April 12 marks the 242nd birthday of Henry Clay, perhaps the greatest American politician to never win the presidency, but not for lack of trying.

James C. Klotter, the Kentucky state historian, explores the unique circumstances of why Clay came up short in five attempts at the White House in Henry Clay: The Man Who Would Be President (Oxford University Press, $34.95). Clay received electoral votes for president in the 1824, 1832 and 1844 presidential elections and was a central figure in U.S. politics for 50 years.

As a young attorney, Clay moved to Lexington from Virginia when he was 20 years old. The fortunes of the Bluegrass region rise and fall much like Clay’s political prospects. 

Within five years, Clay was elected to the Kentucky state legislature, then later represented Kentucky in both the U.S. Senate and U.S. House of Representatives, where he was Speaker of the House. Clay also served as secretary of state under President John Quincy Adams and was a longtime leader of the Whig party.

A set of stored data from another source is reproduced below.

Simulation summary

Sr2Au4Zn2Ga [I4/mmm] | DFT-r2SCAN | interband ε2 at 0.5 eV 59 | interband ε2 at 0.75 eV 41 | interband ε2 at 1 eV 23 | interband ε2 at 1.25 eV 14 | interband ε2 at 1.5 eV 12 | interband ε2 at 2 eV 8.6
Sn6As2Te3Se [C2/m] | r2SCAN+rVV10 | interband ε2 at 3 eV 16 | interband ε2 at 5 eV 3.1
ZrWAl [Imma] | DFT-r2SCAN | interband ε2 at 0.5 eV 57 | interband ε2 at 0.75 eV 37 | interband ε2 at 1 eV 40 | interband ε2 at 1.25 eV 40 | interband ε2 at 1.5 eV 32 | interband ε2 at 2 eV 23
Bi4Te3 [R-3m] | r2SCAN+rVV10 | interband ε2 at 3 eV 15 | interband ε2 at 5 eV 2.8
full-Heusler Rh2MnSb [Fm-3m] | DFT-r2SCAN | interband ε2 at 3 eV 15 | interband ε2 at 5 eV 8.7
TiFe2B4 [Immm] | DFT-r2SCAN | interband ε2 at 3 eV 13 | interband ε2 at 5 eV 9.5
Ti3IrN [Cmcm] | DFT-r2SCAN | interband ε2 at 3 eV 18 | interband ε2 at 5 eV 10
Hf3GeP2 [Immm] | DFT-r2SCAN | interband ε2 at 0.5 eV 43 | interband ε2 at 0.75 eV 27 | interband ε2 at 1 eV 15 | interband ε2 at 1.25 eV 13 | interband ε2 at 1.5 eV 11 | interband ε2 at 2 eV 12
Hf2RuGa3 [P63/mmc] | DFT-r2SCAN | interband ε2 at 3 eV 16 | interband ε2 at 5 eV 12
Ca2Pt2Zn15 [R-3m] | DFT-r2SCAN | interband ε2 at 0.5 eV 165 | interband ε2 at 0.75 eV 103 | interband ε2 at 1 eV 67 | interband ε2 at 1.25 eV 43 | interband ε2 at 1.5 eV 27 | interband ε2 at 2 eV 15
Mg2Ir2Sn [C2/c] | DFT-r2SCAN | interband ε2 at 0.5 eV 50 | interband ε2 at 0.75 eV 34 | interband ε2 at 1 eV 32 | interband ε2 at 1.25 eV 24 | interband ε2 at 1.5 eV 22 | interband ε2 at 2 eV 18
Sr2La4Bi3O2 [I4/mmm] | r2SCAN+rVV10 | interband ε2 at 0.5 eV 21 | interband ε2 at 0.75 eV 15 | interband ε2 at 1 eV 5.7 | interband ε2 at 1.25 eV 8.0 | interband ε2 at 1.5 eV 6.9 | interband ε2 at 2 eV 4.3
CaP5 [P21/m] | DFT-r2SCAN | interband ε2 at 3 eV 6.8 | interband ε2 at 5 eV 12
TiSb3S8 [R-3m] | r2SCAN+rVV10 | interband ε2 at 3 eV 4.2 | interband ε2 at 5 eV 17
Y2AuC [P63/mmc] | DFT-r2SCAN | interband ε2 at 0.5 eV 39 | interband ε2 at 0.75 eV 29 | interband ε2 at 1 eV 7.8 | interband ε2 at 1.25 eV 3.3 | interband ε2 at 1.5 eV 6.9 | interband ε2 at 2 eV 16
ScZr2Si2 [P4/mbm] | DFT-r2SCAN | interband ε2 at 0.5 eV 42 | interband ε2 at 0.75 eV 39 | interband ε2 at 1 eV 31 | interband ε2 at 1.25 eV 25 | interband ε2 at 1.5 eV 17 | interband ε2 at 2 eV 21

Calculated properties

PBEsol predicts that C1 N3 V4 (Pm-3m) (uniaxially strained by -3.6% along [001], zero transverse strain) (remark: doubtful) has a total energy per atom referenced to zero strain of 30.04 meV atom⁻¹.

PET-MAD-S 1.6 (machine-learned potential) predicts that delta3-MoN ((0001) biaxial strain, ε = -1.2%) has a total energy per atom referenced to zero strain of 3.928 meV atom⁻¹ and an average in-plane stress (tensile positive) of -5.348 GPa.

CHGNet 0.3.0+D3(BJ) (machine-learned potential) gives S1 Se3 Sn1 Zr1 (P3m1) ((0001) biaxial strain, ε = -1%) a total energy per atom referenced to zero strain of 0.835 meV atom⁻¹ and an average in-plane stress (tensile positive) of -0.602 GPa.

PET-OMat-S (machine-learned potential) gives MoSiC2 (P3m1) (+3% uniaxial strain along [0001], other dimensions held) a total energy per atom referenced to zero strain of 12.22 meV atom⁻¹ and a longitudinal stress in uniaxial tension (+) or compression (−) of 11.03 GPa.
Computed values

formula	symmetry	system	functional	remark	result
ordered Sn<sub>0.75</sub>Si<sub>0.25</sub>	R3m	-	SevenNet-l3i5 (machine-learned potential)	-	formation energy 0.1 eV/atom
SiSnGe<sub>2</sub>O<sub>8</sub>	Cmmm	-	DFT (PBEsol)	without LO-TO splitting	highest-frequency Γ mode without LO–TO splitting 833 cm⁻¹
PbTiO<sub>2</sub>S	P4/mmm	under an applied pressure of 7.5 GPa	HSE06 hybrid DFT	-	calculated minimum direct energy gap 0.557 eV
Co2Ir2NiCu3	P1	+0.8% biaxial strain in the (001) plane	DFT (PBE)	-	cell parameter a 4.540 Å; b-axis lattice constant 5.250 Å; c-axis length 8.546 Å; ρ<sub>calc</sub> 12.45 g cm⁻³; mean nearest-neighbour distance 2.511 Å; minimum distance from Co to its nearest neighbors 2.445 Å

Calculated properties

Crystal; Space group; System; Functional; Remark; Result
orthorhombic BaSc2Zn2; Cmmm; -; HSE; without LO-TO splitting; maximum zone-center phonon frequency (no LO-TO splitting) 218 cm-1
monoclinic Zn4Se2STe; Cm; -; r²SCAN; -; electron band mass 0.15 m_0
rhombohedral As2SSe2; R-3m; -0.75% biaxial strain in the (0001) plane; rev-vdW-DF2; -; "elastic strain energy 1.037 meV/atom; average in-plane stress (σxx + σyy)/2 (tensile > 0) -0.959 GPa"
Cd2SiGeN4; I-4; -; PBEsol+D3(BJ); -; atomic volume 12 Å^3/atom
tetragonal TaNbN; P4/nmm; -; TPSS; -; DOS within ~0.2 eV of EF 0.597 states/eV per atom
trigonal Mg2SrO3; P-3m1; -; GGA-PBEsol; -; electron band mass 0.70 m_0
tetragonal KTlH2Cl4; I422; -; GGA-PBEsol; without LO-TO splitting; maximum zone-center phonon frequency (no LO-TO splitting) 978 cm-1
Al2BiSe; R-3m; -; GGA-PBEsol; -; B0 63 GPa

* Sc2OCl3 (C2/m): r2SCAN+rVV10 electron effective mass 8.20 m_e
* Ag3 F7 Ti1 (R3m, no. 160): r2SCAN electron effective mass 0.72 m_e
* Br8 Cs1 Ge2 Np1 (R-3, no. 148): r2SCAN+rVV10 electron effective mass 5.60 m_e
* Ag1 Ba1 F6 (P-1, no. 2): r2SCAN electron effective mass 9.10 m_e
* Bi2 Br1 Cl1 O2 (P4mm, no. 99): r2SCAN+rVV10 electron effective mass 0.37 m_e
* Cd2 Cs2 O3 (P2_1/c, no. 14): r2SCAN electron effective mass 0.24 m_e
* Cl6 Li1 Rb2 Ti1 (C2/m, no. 12): r2SCAN+U+rVV10 electron effective mass 9.00 m_e
* monoclinic ferric arsenate: r2SCAN+U electron effective mass 38.00 m_e
* C13H18N4O2S (P-1, no. 2): r2SCAN+rVV10 electron effective mass 9.70 m_e
* Ca2MnSbO6 (P-1): r2SCAN+U electron effective mass 1.90 m_e
* Li1 N2 O6 Rb1 (C2/c, no. 15): r2SCAN electron effective mass 3.80 m_e
* F2 O3 Tc2 (P-1, no. 2): r2SCAN electron effective mass 1.50 m_e
* Cu2 Ni1 O24 P6 V3 (P1, no. 1): r2SCAN+U electron effective mass 6.00 m_e
* Pb2ReF8 (P-1): r2SCAN+rVV10 electron effective mass 20.00 m_e
* Np1 S4 Sn1 Tl2 (P2/m, no. 10): r2SCAN+rVV10 electron effective mass 4.30 m_e
* wurtzite-stannite copper cadmium germanium selenide: r2SCAN electron effective mass 0.07 m_e
* Br7 Cs1 K2 Sn2 (Imm2, no. 44): r2SCAN+rVV10 electron effective mass 0.35 m_e
* Mg14MnCrO16 (Pmmm): r2SCAN+U electron effective mass 0.83 m_e
* CrAsO4 (Pnma): r2SCAN+U electron effective mass 1.70 m_e
* SnO(SO4) (C2/c): r2SCAN electron effective mass 0.63 m_e
* K2Fe(AsO4)2 (P-3): r2SCAN+U electron effective mass 46.00 m_e
* Cl1 Co1 S1 (C2/m, no. 12): r2SCAN+rVV10 electron effective mass 0.85 m_e
* Cs1 O5 Pa1 Sr2 (Immm, no. 71): r2SCAN electron effective mass 12.00 m_e
* Ba1 Li3 N3 Re1 (R-3, no. 148): r2SCAN electron effective mass 0.92 m_e
* (C4H4N2)(C6H2O2F4) (P-1, no. 2): r2SCAN+rVV10 electron effective mass 8.00 m_e
* NaCeTi2O6 (R32): r2SCAN+U electron effective mass 0.97 m_e
* Ga1 Ni2 Sb1 Ti2 (I-42d, no. 122): r2SCAN electron effective mass 0.97 m_e
* cobalt niobate (CoNb2O6) (C2/m, no. 12): r2SCAN+U electron effective mass 1.70 m_e
* CaCm2S4 (I-42d, no. 122): r2SCAN electron effective mass 1.10 m_e
* Cu2 Rb1 Sc3 Te6 (C2/m, no. 12): r2SCAN+rVV10 electron effective mass 0.67 m_e
* Li2PdSe2 (Cmc21): r2SCAN electron effective mass 0.45 m_e
* Ba3 Np1 S6 (R-3c, no. 167): r2SCAN+rVV10 electron effective mass 3.20 m_e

Calculated properties

When BaPdGa (space group P4/nmm) is calculated with HSE, the density of states N(E) averaged over approximately E_F ± 0.2 eV is 0.529 states/eV per atom. We ran mBJ on CsSnCO3F (space group No. 187) and found that its harmonic mean of the directional hole effective masses is 0.660 m_e. When MoCo3 (space group Pm-3m) is calculated with GGA-PBEsol (remark: without LO-TO splitting), the highest optical phonon frequency at Γ is 251 1/cm. When Hf3GeO8 (space group I-42m) is calculated with PET-OMAD-S (machine-learned potential), the mean atomic volume is 11 Å³/atom. We ran rigid-ion Morse (force field) on Sr5ZnO6 (space group No. 12) (remark: without LO-TO splitting) and found that its highest optical phonon frequency at Γ is 504 1/cm. When chromium tetraboride (space group No. 71) (biaxially strained by +1.6% in the (001) plane, cell otherwise fixed) is calculated with PET-OMAD-S (machine-learned potential), the lowest optical phonon frequency at Γ (imaginary shown as negative) is 407.6 1/cm. When Y2ZnNiB2N2 (space group No. 115) is calculated with MACE-MPA-0 (machine-learned potential), the formation energy per atom is -1.0 eV per atom. When HfSnTe4 (space group No. 12) is calculated with rVV10, the lowest optical phonon frequency at Γ (imaginary shown as negative) is 31.20 1/cm. When rock-salt zirconium carbide (biaxially strained by +3% in the (110) plane, cell otherwise fixed) is calculated with HSE (remark: without LO-TO splitting), the highest optical phonon frequency at Γ is 383 1/cm. As measured, unstrained ZrC (Fm-3m) has a zone-centre TO phonon of 13 THz (zone-centre optical mode, TO and LO not distinguished). We ran HSE on Ga2AlP2As (space group No. 119) (1 GPa) and found that its theoretical bandgap is 2.1 eV. We ran GGA-PBEsol on HgHfF6 (space group No. 148) (remark: doubtful) and found that its density is 5.533 g/cm3, its lattice constant a is 5.868 angstrom and its c-axis length is 14.89 angstrom. When BaAgZnIn (space group R3m) is calculated with optB88-vdW, the lowest optical phonon frequency at Γ (imaginary shown as negative) is 56.96 1/cm. When ScTiCo4Al2 (space group No. 123) is calculated with GGA-PBEsol, the formation energy per atom is -0.6 eV per atom. We ran r²SCAN on YAuIn (space group P-62m) and found that its density is 9.722 g/cm3, its avg. NN distance r_NN is 2.925 angstrom, its lattice constant a is 7.674 angstrom, its c-axis length is 4.026 angstrom and its Au-site bond distance averaged over the first neighbor shell is 2.969 angstrom. Measurements on YAuIn (P-62m) find a = 7.684, c = 3.909 Å (Fe2P type, sample contained a second phase, X-ray powder diffraction). When ordered Hf0.5Ti0.5S2 (space group No. 10) is calculated with rVV10, the largest normal-mode wavenumber at the simulation cell's Brillouin-zone center is 341.7 1/cm. We ran r²SCAN on Mg2ZnCdPt2O8 (space group No. 44) (-1% [010] uniaxial strain) and found that its mean atomic volume is 12 Å³/atom.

Clay’s Ashland estate in Lexington serves as a major influence in Klotter’s political portrait. “Ashland not only served as place of respite for Clay but also a part of the successful model that Clay presented to the world as part of his American System,” Klotter writes. Slavery was certainly a factor in Clay’s success and the limits to it.

Whether he is remembered as the “Great Compromiser” or the “Great Rejected,” Klotter assures that history takes note of the irrepressible Henry Clay.